SVG To Gerber, Without The Pain

We’ve all marveled at the high quality PCB artwork used within the #BadgeLife and other communities to produce eye-catching designs, but those of you who have dipped your toes in the PCB artwork water will know that it’s hardly an easy process. [Jaseg] may have an answer though with gerbolyze, his software for processing SVG files into Gerber layers or KiCAD footprints.

His impetus for building it came from disappointing experience with other scripts that simply tried to rasterise any SVG they were given, or didn’t fully support the complete SVG spec. It’s designed for minimal preprocessing, allowing for as streamlined a process as possible. It includes a bitmap vectoriser to handle everything that can be thrown at it, and the GitHub repository has full instructions including examples of the output for different settings.

This is the latest in a long progression of enhancements to the PCB art process, but it’s not by any means the first time we’ve ventured down this path. In particular [Brian Benchoff] did a lot of work on the production of multi-colour PCBs.

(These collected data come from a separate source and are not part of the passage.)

Co -18.279 -4.466 18.746
Co -12.31 -2.587 18.746
Co -6.34 -0.708 18.746
Ga -18.249 0.109 18.807
Ga -12.28 1.988 18.807
Ga -6.311 3.868 18.807
Ga -15.241 1.017 18.9
Ga -9.272 2.897 18.9
Ga -3.303 4.776 18.9

The interface (25 Ag, 25 Ca, 24 Co and 72 Ga atoms), relaxed in r2SCAN+rVV10:
146
Lattice="-1.9897 5.638 0 -17.9075 -5.638 0 0 0 38.4" pbc="T T F"
Ag -15.916 -4.712 7.689
Ca -15.919 -1.54 7.664
Ca -11.939 -1.54 7.664
Ca -7.96 -1.54 7.664
Ag -13.926 0.926 7.689
Ag -9.947 0.926 7.689
Ag -5.968 0.926 7.689
Ag -1.988 0.926 7.689
Ca -5.97 4.098 7.664
Ca -1.991 4.098 7.664
Ca -17.907 -4.029 9.926
Ca -13.927 -4.029 9.926
Ag -17.909 -0.86 9.913
Ag -13.929 -0.86 9.913
Ag -9.95 -0.86 9.913
Ag -5.97 -0.86 9.913
Ca -11.938 1.609 9.926
Ca -7.958 1.609 9.926
Ca -3.979 1.609 9.926
Ag -3.981 4.778 9.913
Ag -15.918 -4.814 12.23
Ca -15.918 -1.6 12.23
Ca -11.938 -1.6 12.23
Ca -7.959 -1.6 12.23
Ag -13.928 0.824 12.23
Ag -9.949 0.824 12.23
Ag -5.969 0.824 12.23
Ag -1.99 0.824 12.23
Ca -5.969 4.038 12.23
Ca -1.99 4.038 12.23
Ca -14.023 -3.908 14.521
Ag -6.113 -0.888 14.537
Ca -11.839 1.534 14.516
Ca -7.986 1.645 14.485
Ca -17.952 -3.924 14.568
Ag -9.702 -0.858 14.598
Ag -17.977 -0.661 14.635
Ag -14.027 -0.654 14.556
Ca -4.006 1.524 14.642
Ag -3.89 4.802 14.622
Ca -11.951 -1.652 16.401
Ag -6.293 0.671 16.775
Ag -16.163 -4.415 16.938
Ca -15.924 -0.996 16.9
Ag -1.863 0.762 16.927
Ca -5.99 3.919 16.902
Ag -13.628 0.972 17.039
Ag -9.692 0.627 17.055
Ca -1.848 4.103 17.085
Ca -8.063 -2.005 17.161
Ga -4.633 1.109 18.705
Co -17.842 -4.814 18.942
Co -11.734 -2.86 18.933
Ga -16.949 -2.752 19.034
Ga -13.747 -1.709 18.957
Co -5.819 -0.87 18.982
Ga -10.829 -0.799 19.022
Ga -7.733 0.48 19.007
Ga -1.882 1.963 19.249
Ga -17.744 -0.023 19.611
Ga -14.908 0.953 19.652
Ga -11.731 1.899 19.681
Ga -8.824 2.936 19.933
Ga -3.15 4.794 19.891
Ga -5.902 3.783 19.951
Co -15.715 -1.155 20.123
Co -9.721 0.794 20.174
Co -3.825 2.632 20.214
Ga -14.995 -3.168 20.975
Ga -8.989 -1.238 20.994
Ga -12.014 -2.349 21.141
Ga -6.066 -0.236 21.131
Ga -3.27 0.61 21.143
Ga -17.849 -4.253 21.182
Ga -17.207 -1.575 21.974
Ga -14.268 -0.601 21.981
Ga -11.234 0.329 21.979
Co -16.338 0.573 22.032
Ga -2.345 3.137 22.042
Ga -8.313 1.282 22.063
Ga -5.312 2.229 22.054
Co -10.356 2.497 22.068
Co -4.414 4.367 22.078
Co -18.345 -3.127 23.232
Ga -10.288 -2.483 23.238
Co -12.376 -1.243 23.219
Ga -16.217 -4.351 23.287
Ga -13.228 -3.451 23.268
Ga -7.22 -1.566 23.26
Ga -4.335 -0.628 23.289
Ga -1.256 0.311 23.268
Co -6.421 0.626 23.276
Ga -19.036 -1.163 24.219
Ga -16.053 -0.217 24.227
Ga -13.067 0.716 24.219
Ga -10.084 1.663 24.227
Ga -7.098 2.595 24.219
Ga -4.115 3.542 24.227
Co -17.71 -4.838 25.206
Co -11.741 -2.959 25.206
Ga -16.924 -2.629 25.173
Ga -13.826 -1.751 25.183
Co -5.772 -1.08 25.206
Ga -10.955 -0.75 25.173
Ga -7.857 0.129 25.183
Ga -4.986 1.129 25.173
Ga -1.888 2.008 25.183
Co -15.735 -1.07 26.375
Ga -17.788 0.196 26.413
Co -9.766 0.809 26.375
Ga -11.819 2.075 26.413
Co -3.797 2.689 26.375
Ga -5.85 3.954 26.413
Ga -14.848 1.08 26.456
Ga -8.879 2.959 26.456
Ga -2.91 4.839 26.456
Ga -18.059 -3.962 27.326
Ga -12.09 -2.083 27.326
Ga -6.12 -0.203 27.326
Ga -15.006 -2.986 27.39
Ga -9.037 -1.107 27.39
Ga -3.068 0.772 27.39
Co -16.369 0.67 28.307
Co -10.4 2.549 28.307
Co -4.431 4.428 28.307
Ga -17.131 -1.547 28.377
Ga -11.162 0.333 28.377
Ga -5.193 2.212 28.377
Ga -14.367 -0.573 28.608
Ga -8.398 1.307 28.608
Ga -2.429 3.186 28.608
Co -18.315 -3.203 29.426
Co -12.346 -1.323 29.426
Co -6.377 0.556 29.426
Ga -16.32 -4.374 29.603
Ga -10.351 -2.495 29.603
Ga -4.382 -0.615 29.603
Ga -13.214 -3.427 29.66
Ga -7.245 -1.548 29.66
Ga -1.276 0.331 29.66
Ga -18.682 -1.294 30.684
Ga -12.713 0.586 30.684
Ga -6.744 2.465 30.684
Ga -16.175 -0.282 30.773
Ga -10.206 1.597 30.773
Ga -4.237 3.477 30.773

The strained slab of P42/mnm CoGa3(100) alone (24 Co and 72 Ga atoms), relaxed in r2SCAN+rVV10:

10 thoughts on “SVG To Gerber, Without The Pain

        1. Not even for documentation.
          Just for nice looking pictures of colored wires sneaking around a breadboard.

          Give me a proper schematic over that any day.
          Looking at such a F*&^%$#@! -ing thing and then trying to figure out what parts it uses, how everything is connected and what it actually does is no fun.

          1. Many people don’t realize this, because they never take more than 15 seconds to actually look, but Fritzing is perfectly capable of doing proper schematics (second tab) and PCB designs (third tab). But it doesn’t *require* you to start with them, like certain nazi cad software that doesn’t even support SVG does.